**Work item**
Using the passage below on additive manufacturing centers at U.S. research universities, decide whether each statement agrees with it. Reply yes or no for each one and quote the deciding words exactly.
(a) The U.S. Army contract granted to Virginia Tech for studying AFSD processes runs for three years.
(b) The consortium backing MIT's Initiative for New Manufacturing has Siemens among its founding members.
(c) The Advanced Manufacturing Collaborative facility covers 50,000 square feet.

** Given passage follows **

In the U.S., research universities are opening up the potential for AM companies to explore such a strategy by making major investments in advanced manufacturing facilities that are designed to synergize high-level R&D with more immediately practical considerations like training new workers. For instance, Virginia Tech University just opened Virginia Tech Made: The Center for Advanced Manufacturing, where faculty will engage with engineering professionals in continued education programs and do outreach with K-12 students, in addition to teaching Virginia Tech students.

Metal AM processes like additive friction stir deposition (AFSD) will be a priority for Virginia Tech Made. Virginia Tech has proficiency in AFSD thanks in part to its working relationship with MELD Manufacturing, headquartered nearby. In August, the U.S. Army granted Virginia Tech a five-year, collaborative research contract worth up to $4.2 million to study AFSD processes.

Professor Christopher Williams (center), the founding director of Virginia Tech Made.

Similarly, earlier this year, MIT launched the Initiative for New Manufacturing (INM), a program backed by a consortium that includes companies like GE Vernova and Siemens as founding members. John Hart, co-founder of VulcanForms, which leverages a proprietary metal AM process, is part of the INM leadership team. Like Virginia Tech Made, INM also has a workforce development component as a central feature.

Meanwhile, at the Advanced Manufacturing Collaborative (AMC), a 50,000 square-foot, $60 million facility that Savannah River National Laboratory (SRNL) just opened on the University of South Carolina (USC) Aiken campus, researchers will explore AM’s applicability to topics like the intersection between AI data centers and nuclear energy. And, back in May, before any of the already mentioned programs were announced, the University of Illinois revealed that the DoD awarded the institution about $8 million to establish a metal AM research center in partnership with the Army. As with Virginia Tech Made, AFSD is one of the processes that the University of Illinois site will study.

Inside Virginia Tech Made.

** End of Given passage **
** Material shown follows **

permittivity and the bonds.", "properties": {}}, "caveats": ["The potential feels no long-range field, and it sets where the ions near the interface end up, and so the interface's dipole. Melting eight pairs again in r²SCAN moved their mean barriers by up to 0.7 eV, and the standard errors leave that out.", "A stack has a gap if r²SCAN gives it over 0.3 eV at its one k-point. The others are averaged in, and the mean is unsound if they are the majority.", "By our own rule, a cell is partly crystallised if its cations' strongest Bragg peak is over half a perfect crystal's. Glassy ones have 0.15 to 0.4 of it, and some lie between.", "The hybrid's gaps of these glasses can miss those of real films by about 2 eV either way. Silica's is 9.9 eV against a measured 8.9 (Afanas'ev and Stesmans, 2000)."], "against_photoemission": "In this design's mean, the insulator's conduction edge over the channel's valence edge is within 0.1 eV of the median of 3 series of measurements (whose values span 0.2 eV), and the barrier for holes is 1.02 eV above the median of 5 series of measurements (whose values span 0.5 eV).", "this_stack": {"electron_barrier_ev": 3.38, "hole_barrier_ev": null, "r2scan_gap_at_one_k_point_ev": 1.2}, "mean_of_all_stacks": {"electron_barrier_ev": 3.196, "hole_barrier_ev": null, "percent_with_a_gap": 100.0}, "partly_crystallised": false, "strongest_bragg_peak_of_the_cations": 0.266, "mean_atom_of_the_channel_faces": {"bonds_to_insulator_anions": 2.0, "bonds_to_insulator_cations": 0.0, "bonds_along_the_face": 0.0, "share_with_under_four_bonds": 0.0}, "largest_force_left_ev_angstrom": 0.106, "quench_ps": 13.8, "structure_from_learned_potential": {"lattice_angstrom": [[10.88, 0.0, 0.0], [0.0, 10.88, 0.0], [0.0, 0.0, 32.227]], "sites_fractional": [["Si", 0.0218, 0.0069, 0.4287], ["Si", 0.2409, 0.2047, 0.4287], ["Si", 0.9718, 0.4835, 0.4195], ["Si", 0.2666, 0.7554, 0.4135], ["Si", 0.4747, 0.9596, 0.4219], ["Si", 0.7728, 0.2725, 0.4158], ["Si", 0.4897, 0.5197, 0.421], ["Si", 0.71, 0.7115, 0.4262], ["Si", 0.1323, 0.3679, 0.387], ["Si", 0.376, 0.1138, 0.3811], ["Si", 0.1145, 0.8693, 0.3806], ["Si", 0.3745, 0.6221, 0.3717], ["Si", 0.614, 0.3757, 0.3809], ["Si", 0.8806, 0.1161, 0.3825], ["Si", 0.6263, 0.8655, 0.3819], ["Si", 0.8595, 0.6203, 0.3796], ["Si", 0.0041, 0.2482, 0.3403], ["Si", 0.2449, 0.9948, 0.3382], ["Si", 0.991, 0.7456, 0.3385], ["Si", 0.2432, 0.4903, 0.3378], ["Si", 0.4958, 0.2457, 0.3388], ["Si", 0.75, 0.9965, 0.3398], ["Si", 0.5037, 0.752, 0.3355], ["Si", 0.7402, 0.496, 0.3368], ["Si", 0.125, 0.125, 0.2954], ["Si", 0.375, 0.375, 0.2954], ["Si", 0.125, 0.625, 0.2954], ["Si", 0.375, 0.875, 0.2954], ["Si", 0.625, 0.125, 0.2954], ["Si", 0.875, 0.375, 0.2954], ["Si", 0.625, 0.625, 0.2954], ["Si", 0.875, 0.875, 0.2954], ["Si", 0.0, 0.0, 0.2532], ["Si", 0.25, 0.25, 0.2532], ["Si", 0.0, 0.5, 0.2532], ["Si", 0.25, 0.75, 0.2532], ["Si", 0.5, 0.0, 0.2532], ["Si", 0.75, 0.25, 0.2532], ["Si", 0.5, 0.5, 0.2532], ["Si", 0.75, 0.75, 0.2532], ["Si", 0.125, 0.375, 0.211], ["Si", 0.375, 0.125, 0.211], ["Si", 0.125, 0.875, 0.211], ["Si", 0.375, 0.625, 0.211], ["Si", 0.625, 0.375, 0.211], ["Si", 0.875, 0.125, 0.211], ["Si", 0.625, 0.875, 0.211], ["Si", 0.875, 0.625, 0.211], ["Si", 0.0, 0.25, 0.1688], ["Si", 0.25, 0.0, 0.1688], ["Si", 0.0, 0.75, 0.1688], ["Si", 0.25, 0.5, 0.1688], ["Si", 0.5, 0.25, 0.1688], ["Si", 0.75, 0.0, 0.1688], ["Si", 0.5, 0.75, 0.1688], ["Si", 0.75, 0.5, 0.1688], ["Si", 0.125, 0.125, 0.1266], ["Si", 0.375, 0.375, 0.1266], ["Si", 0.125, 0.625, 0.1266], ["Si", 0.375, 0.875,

** End of Material shown **
** Material shown follows **

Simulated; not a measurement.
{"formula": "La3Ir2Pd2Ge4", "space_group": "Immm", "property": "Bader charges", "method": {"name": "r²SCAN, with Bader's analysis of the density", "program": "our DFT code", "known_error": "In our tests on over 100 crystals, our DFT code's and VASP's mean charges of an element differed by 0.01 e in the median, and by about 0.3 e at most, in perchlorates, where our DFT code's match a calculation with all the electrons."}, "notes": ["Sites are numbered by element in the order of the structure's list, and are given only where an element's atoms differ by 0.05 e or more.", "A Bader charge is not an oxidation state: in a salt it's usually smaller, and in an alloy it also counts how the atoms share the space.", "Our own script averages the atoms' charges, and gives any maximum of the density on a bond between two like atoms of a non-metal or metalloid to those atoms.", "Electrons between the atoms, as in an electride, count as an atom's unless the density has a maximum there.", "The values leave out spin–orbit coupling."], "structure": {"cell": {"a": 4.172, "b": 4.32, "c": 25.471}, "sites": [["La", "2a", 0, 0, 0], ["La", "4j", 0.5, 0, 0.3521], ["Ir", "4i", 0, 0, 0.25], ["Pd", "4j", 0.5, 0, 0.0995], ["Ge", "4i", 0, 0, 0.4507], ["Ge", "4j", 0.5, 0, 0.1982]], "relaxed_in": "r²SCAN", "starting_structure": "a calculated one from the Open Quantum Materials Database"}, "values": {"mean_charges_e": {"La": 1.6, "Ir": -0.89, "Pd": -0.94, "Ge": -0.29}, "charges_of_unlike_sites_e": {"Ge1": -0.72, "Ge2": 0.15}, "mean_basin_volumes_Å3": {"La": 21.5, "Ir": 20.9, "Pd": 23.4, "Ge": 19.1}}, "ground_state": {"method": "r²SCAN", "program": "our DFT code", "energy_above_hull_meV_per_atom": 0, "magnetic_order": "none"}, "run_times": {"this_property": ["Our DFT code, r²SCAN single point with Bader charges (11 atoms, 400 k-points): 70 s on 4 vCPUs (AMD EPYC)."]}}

** End of Material shown **

**Exercise answer**
(a) No: "a five-year, collaborative research contract"
(b) Yes: "a consortium that includes companies like GE Vernova and Siemens as founding members"
(c) Yes: "the Advanced Manufacturing Collaborative (AMC), a 50,000 square-foot, $60 million facility"